Comparison between the experimental \(\mathcal {M}_1\) and JAGS reconstruction (top panel). In the bottom panel the bin-by-bin ratios between counts in the experimental spectrum over counts in the reconstructed one are shown; the corresponding uncertainties at 1, 2, 3 \(\sigma \) are shown as colored bands centered at 1. Fit residuals distribution is approximately Gaussian with \(\mu = (-0.03 \pm 0.09)\) and \(\sigma =(1.1 \pm 0.1)\)

Fig. 9

Same as Fig. 8 for \(\mathcal {M}_2\). Fit residuals distribution is approximately Gaussian with \(\mu = (-0.13\pm 0.08)\) and \(\sigma =(1.00\pm 0.08)\)

The fit is performed with a Bayesian approach using Just Another Gibbs Sampler (JAGS) [33, 34, 35]. JAGS exploits Markov Chain Monte Carlo simulations to sample the joint posterior probability distribution function (pdf) of the model parameters.
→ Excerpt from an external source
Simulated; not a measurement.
{"formula": "Ba3Bi2", "space_group": "P-3m1", "property": "band gap", "method": {"name": "HSE06, without phonons or spin–orbit coupling, but for the values that name the coupling", "program": "dft", "known_error": "In our tests on 56 compounds of Tl, Pb or Bi, HSE06 without spin–orbit coupling missed the measured gap by 0.5 eV on average, and was usually too wide."}, "notes": ["The change that spin–orbit coupling makes to the gap is from HSE06 made self-consistent with it.", "In our tests on 16 gaps under 4 eV, HSE06 with the coupling was 0.2 eV narrower than measured on average, and it can be 1 eV narrower in an ionic crystal.", "The remaining notes are on the crystal's structure and ground state.", "The ground state's two gaps alone don't show whether spin–orbit coupling has inverted the bands."], "caution": "Some of these results are doubtful; see the notes after them.", "values": {"band_gap_eV": 0.59, "gap_type": "indirect", "valence_top_at": "Γ", "conduction_bottom_at": "K", "least_direct_gap_eV": 0.81, "least_direct_gap_at": "Γ", "band_gap_with_spin_orbit_eV": 0.38, "least_direct_gap_with_spin_orbit_eV": 0.61}, "structure": {"cell": {"a": 5.972, "c": 7.439}, "sites": [["Ba", "1a", 0, 0, 0], ["Ba", "2d", "1/3", "2/3", 0.304], ["Bi", "2d", "1/3", "2/3", 0.7882]], "relaxed_in": "r²SCAN+rVV10", "starting_structure": "a calculated one from the Open Quantum Materials Database"}, "ground_state": {"method": "r²SCAN+rVV10", "program": "dft", "energy_above_hull_meV_per_atom": 21, "band_gap_eV": 0.39, "band_gap_with_spin_orbit_eV": 0.22, "magnetic_order": "none"}, "notes_on_the_results": {"notes": ["In so narrow a gap the coupling may have inverted the bands, which this calculation doesn't check.", "The remaining notes are on the crystal's structure and ground state.", "The crystal lies 21 meV per atom above another structure of this formula, one built by analogy with a form of Ba₃P₂, in space group I-42d."]}, "run_times": {"this_property": ["HSE06 single point with band energies (5 atoms, 100 k-points, bands at 1 k-point): 15 s on 16 vCPUs (AMD EPYC).", "HSE06 single point (5 atoms, 72 k-points): 12 s on 16 vCPUs (AMD EPYC).", "HSE06+SOC single point (5 atoms, 72 k-points): 63 s on 16 vCPUs (AMD EPYC).", "HSE06+SOC single point with band energies (5 atoms, 72 k-points, bands at 3 k-points): 2.3 min on 16 vCPUs (AMD EPYC).", "Together these used 61 vCPU-minutes."]}}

Following Bayes’ theorem the posterior pdf is evaluated combining the likelihood and the prior distributions. The available data to define the likelihoods are the observed counts in the bins of the experimental (\(C_{i, \alpha }^\mathrm{exp}\)) and simulated (\(C_{ij, \alpha }^\mathrm{MC}\)) spectra, both of which obey Poisson statistics. Therefore, the joint posterior pdf is
$$\begin{aligned}&\mathrm{Posterior}\big (N_j, \big \langle C_{ij, \alpha }^\mathrm{MC} \big \rangle | C_{i, \alpha }^\mathrm{exp}, C_{ij, \alpha }^\mathrm{MC} \big ) \nonumber \\&\quad = \prod _{i, \alpha } \mathrm{Pois}\big (C_{i, \alpha }^\mathrm{exp}| \big \langle C_{i, \alpha }^\mathrm{exp} \big \rangle \big ) \times \prod _{j} \mathrm{Prior}(N_j) \nonumber \\&\qquad \times \prod _{ij,\alpha } \mathrm{Pois}\big (C_{ij, \alpha }^\mathrm{MC}| \big \langle C_{ij, \alpha }^\mathrm{MC} \big \rangle \big ) \times \mathrm{Prior}\big (\big \langle C_{ij, \alpha }^\mathrm{MC} \big \rangle \big ) \end{aligned}$$
(2)
The priors for \(N_j\), which describe our prior knowledge about source activities, are specified in Table 8. In the case of a measured activity, we adopt a Gaussian prior centered at the measured value with the measurement uncertainty as the width of the Gaussian. For upper limits, we adopt a half Gaussian with a width such that our 90% upper limit is the 90% value of the prior. In all the other cases, we use a uniform non-informative prior with an activity that ranges from 0 to an upper limit higher than the maximum activity compatible with the CUORE-0 data. Similarly, we use uniform priors over wide ranges for \(\big \langle C_{ij, \alpha }^\mathrm{MC} \big \rangle \).
We chose a variable binning of the spectra to maximize the information content while minimizing the effects of statistical fluctuations and detector non-ideal behavior. Therefore, to avoid systematic uncertainties due to the lineshape, all the counts belonging to the same \(\gamma \) or \(\alpha \) peak are included in a single bin. The minimum bin size in the continuum is 15 keV, and bins with less than 30 counts are merged with their immediate neighbor. The fit extends from 118 keV to 7 MeV. The threshold at 118 keV is set to exclude the low-energy noise events (contaminating few datasets) and the nuclear recoil peak (which is mis-calibrated). In building the \(\Sigma _2\) spectrum, we require that the energy of each event is above threshold. An exception is set for events with \(E>2.7\) MeV in coincidence with events below the fit threshold, to correctly build-up the Q-value peaks in the \(\alpha \) region of \(\Sigma _2\) spectrum.
Fig. 10

Same as Fig.8 for \(\Sigma _2\). Fit residuals distribution is approximately Gaussian with \(\mu = (-0.09 \pm 0.09)\) and \(\sigma =(1.0 \pm 0.1)\)

Fig. 11

Correlation matrix among the \(N_j\) parameters. The list of sources is reported in Table 8. Note the anti-correlation between the \(2\nu \beta \beta \) and the \(^{40}\)K activity in Crystal bulk

8 Reference fit and systematics

The reference fit is the result of the fit to data from the total 33.4 kg year TeO\(_2\) exposure. The reconstructions of the experimental spectra are shown in Figs. 89, and 10 for the \(\mathcal {M}_1\), \(\mathcal {M}_2\), and \(\Sigma _2\) spectra, respectively. The fit results for the 57 free parameters are summarized in Table 8. The marginalized posterior distributions are used to evaluate the central values and the statistical uncertainties of the activities, or to calculate 90% upper limits for undetermined contaminations.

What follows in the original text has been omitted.